Newtown Regulations Address Commercial Projects’ Plants

As a result of a recent update of the regulations, the Planning and Zoning Commission made history when Newtown became the first town in Connecticut to address plantings for commercial projects. The new language guides developers away from invasive and non-native plants and encourages the use of native species.

NEWTOWN — With its recent update of the regulations, the Planning and Zoning Commission made history when Newtown became the first town in Connecticut to address plantings for commercial projects.

Holly Kocet, chair of the Conservation Commission, told Voices that she’s thrilled because the new language will guide developers away from invasive and non-native plants and encourage the use of native species.

“Our open space preserves, while hugely important ecologically, may not be enough to support healthy ecosystems as more and more private lands and wild places are developed,” she said. Both private and public landscapes will be needed to compensate for this loss. Natives are necessary to maintain a healthy ecosystem.”

Ms. Kocet and Barbara Thomas, chair of Monroe’s Conservation Commission, began working together in March 2020.

“I knew Holly was active in many areas, such as Protect Our Pollinators, and reached out to her,” Ms. Thomas said. “Holly worked to create a comprehensive list of native plants to support developers and she did a phenomenal job on that.

“Because the Monroe Conservation Commission would often draft rationales for why native plantings would be a better choice than what appeared on a plant schedule presented to the Planning and Zoning Commission, I used that approach to write a draft regulation that could help those not familiar with the topic to understand why native plants are important.”
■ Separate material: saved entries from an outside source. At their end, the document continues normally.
Simulation summary

## vacuum-separated ZrO2 (-111) slab containing 8 cation layers and constructed from the monoclinic structure (space group P21/c), per face and per 44 Å² cell: 4 O exchanged, each for 2 F
r2SCAN+rVV10 results
remark: not checked against measurements
avg. cation Bader charge, cation layer no. 1 from surface, avg. of both faces: 2.74 e
avg. cation Bader charge, cation layer no. 2 from surface, avg. of both faces: 2.69 e
avg. cation Bader charge, cation layer no. 3 from surface, avg. of both faces: 2.67 e
avg. cation Bader charge, cation layer no. 4 from surface, avg. of both faces: 2.68 e

## sinoite (disilicon dinitride oxide), N-site vacancy, charge 0, spin 1/2, about C1 symmetry, nucleus: N with 3 Si at 1.71 to 1.73 Å, 1.72 Å from the atom with the most spin
DD-PBE0 on HSE06 geometries results
remark: a lower, rearranged state exists; the state is in doubt
isotropic hyperfine parameter A_iso of ¹⁴N: 18.4 MHz
¹⁴N dipolar HFCC A_dip (A∥ = A_iso + 2A_dip): 1.86 MHz
¹⁴N NQCC: -2.07 MHz
spin density integrated over the atom's Voronoi cell: 0.037 electrons

## the gas-phase dissociation BCl2(NMe3) → BCl(NMe3) + Cl
B2GP-PLYP-D3(BJ)//ωB97X-D3(BJ) results
remark: not checked against measurements
bond dissociation energy (BDE) at 0 K: 4.41 eV

## corundum (aluminum(III) oxide), Si interstitial defect, charge state +4, free-carrier scattering neglected, defect concentration 1 × 10²⁰ cm⁻³, directionally averaged
HSE06 (partly with r2SCAN force constants) + T-matrix and Boltzmann transport results
remark: the same calculation in r2SCAN missed its lab check on dopants that give free carriers; the defect's scattering is probably a little low
phonon thermal conductivity k_ph at room temperature for a Casimir length of 20 nm: 9.50 W/mK
phonon thermal conductivity k_ph at room temperature for a Casimir length of 100 nm: 14.7 W/mK
phonon thermal conductivity k_ph at room temperature for a Casimir length of 1000 nm: 21.9 W/mK

## freestanding (001)-oriented film of TiO2 in the α-PbO2 structure (Pbcn, 2 cation layers thick), indices based on a 4.5 × 5.5 × 4.9 Å unit cell, bare surfaces
one-shot HSE06 on r2SCAN+rVV10 orbitals and geometries results
remark: not checked against measurements; these methods wrongly put other TiO2 phases below rutile
parent-crystal energy referenced to the bulk P42/mnm rutile phase: -8.7 meV per cation

## pristine ruthenium (0001) substrate, O atom (bonded to C, and to 2 Ru of the surface) of intact adsorbed benzaldehyde, adsorption density 0.99 nm⁻²
r2SCAN ΔSCF on r2SCAN+rVV10 geometries results
remark: not checked against measurements
core-level O 1s binding-energy shift (relative to O bonded to C in gaseous benzaldehyde, after adding the adsorbate-free surface's work function): -1.85 eV
initial-state part of the O 1s shift (relative to O bonded to C in gaseous benzaldehyde, after adding the adsorbate-free surface's work function): 1.56 eV
final-state (screening) part of the O 1s shift (relative to O bonded to C in gaseous benzaldehyde, after adding the adsorbate-free surface's work function): -3.41 eV

## splitting of SiBr2N(CH3)2* into N(CH3)2* and SiBr2* on the C54-TiSi2(111) surface with silicon as the outermost layer
RPBE//rev-vdW-DF2 results
remark: not checked against measurements
reaction energy at infinite separation of the adsorbed species: 0.32 eV

## OH-terminated α-cristobalite SiO2(101) (4.9 single silanols/nm²), etch step (*O)2(*S)SiF + H(g) → (*O)(*S)SiF• + *OH (H• breaking the Si-O back bond, from the O side; S in place of one of the site's O neighbours), 1.63 nm² surface cell
transition-state theory on rev-vdW-DF2//r2SCAN+rVV10 results
remark: r2SCAN+rVV10 missed its lab check on barriers; a lower path may exist; semilocal DFT tends to lower or remove radicals' barriers
log10 of the reaction rate per free site (s⁻¹) from the gas at 1 Torr and 25 °C: -14.3
log10 of the reaction rate per free site (s⁻¹) from the gas at 1 Torr and 250 °C: -5.9
log10 of the reaction rate per free site (s⁻¹) from the gas at 1 Torr and 600 °C: -1.5

## a-Ga2O3, Ga atom (bonded to 5 O; 2.94 Å from the defect) at an O vacancy holding one H (charge -1; as H on metal; the missing O was bonded to 3 Ga; nearest metals Ga at 1.8 Å, Ga at 1.9 Å, Ga at 2.4 Å, Ga at 3.3 Å and Ga at 3.6 Å)
HSE06 on r2SCAN geometries results
remark: such values missed their lab check; a learned potential made the glass; metals trap two of the electrons, and in HSE06 such forms are almost never as stable as charge +1
C_Q (e²qQ/h) of ⁷¹Ga: 13.3 MHz

## pristine molybdenum (110) substrate, N atom (bonded to 2 C and Si, and to Mo of the surface) of intact adsorbed SiMe3(NEt2), adsorption density 0.89 nm⁻²
RPBE ΔSCF on r2SCAN+rVV10 geometries results
remark: its lab check passed, but had no case like this
binding energy E_b of the nitrogen 1s level with respect to the Fermi energy after calibration to one experimental line: 399.32 eV

## formation of the neutral complex [Sn(C2H6O7P2)(H2O)3] from [Sn(H2O)5]²⁺ and C2H6O7P2²⁻ with release of 2 H2O in aqueous solution, ligand, in any protonation state: 1-hydroxyethane-1,1-diphosphonate
ωB97M-V/SMD//B3LYP-D4 with no outer waters results
remark: this method missed its lab check; the method's mean absolute error on like measurements is 8.1 log units
log10 of the complex formation constant at 25 °C: 19.4
Δ_rG⦵(25 °C): -110.7 kJ mol⁻¹

## hydrogen-passivated Si(100)-2×1 surface with one H bonded to each dimer Si atom, reaction Si-H* + AlMe2(OiPr) → Si-Me* + AlHMe(OiPr) (ligand's swap with surface hydrogen), 1.18 nm² supercell
transition-state theory on HSE06-D3(BJ)//r2SCAN+rVV10 with a ωB97M-V cluster correction results
remark: not checked against measurements
log10 of the first-order rate constant in s⁻¹ for barrier crossing from the adsorbed state at 100 °C: -4.5
log10 of the first-order rate constant in s⁻¹ for barrier crossing from the adsorbed state at 200 °C: -1.1
log10 of the first-order rate constant in s⁻¹ for barrier crossing from the adsorbed state at 300 °C: 1.1
log10 of the first-order rate constant in s⁻¹ for barrier crossing from the adsorbed state at 400 °C: 2.6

“We’re both master gardeners, educators and speakers, with 20 years of experience. We’re passionate about native plants,” Ms. Kocet explained. 

“We know that non-native plants are dominating our landscapes. They provide no benefit to wildlife such as birds and insects. They can also compete with native plants on which animals depend. We wanted to take action.”

They felt that towns could mitigate the impact of fragmentation that comes with land development and address the proliferation of non-native and exotic plants.

They complied a native plant resource guide and policy guidelines, which help to explain the negative impact of invasive plants.

“Native plants are indigenous to our area. They are better adapted to our local climate and soils and once established rarely require watering. Out native trees are long-lasting and sequester carbon more efficiently than introduced species. There are natives for every site condition and application. They are attractive and colorful, contribute to biodiversity and connect us to our home places.”

Ms. Kocet shared the work with the Newtown Conservation Commission, securing its support as well as the support of First Selectman Dan Rosenthal and Rob Sibley, deputy director of planning.

In September, the Board of Selectmen approved a policy supporting the use of native plantings on town properties.

The Planning and Zoning Commission updated the regulations in December, 2021, which will require commercial properties to plan 100 percent of its trees and grasses with native species.

“We wanted to give leeway so only 75 percent of perennials and 85 percent of shrubs must be native. We are hoping that residents will take notice and be positively influenced, but the regulation does not impact private homes or existing plantings.”

Ms. Kocet said there is more work to be done. “We’re not through with this. Barbara and I are taking the policy on the road, to share with neighboring towns and offering to talk about our experience and success.”

She added, “After working for a long time on this, it’s nice to see something positive come of it.”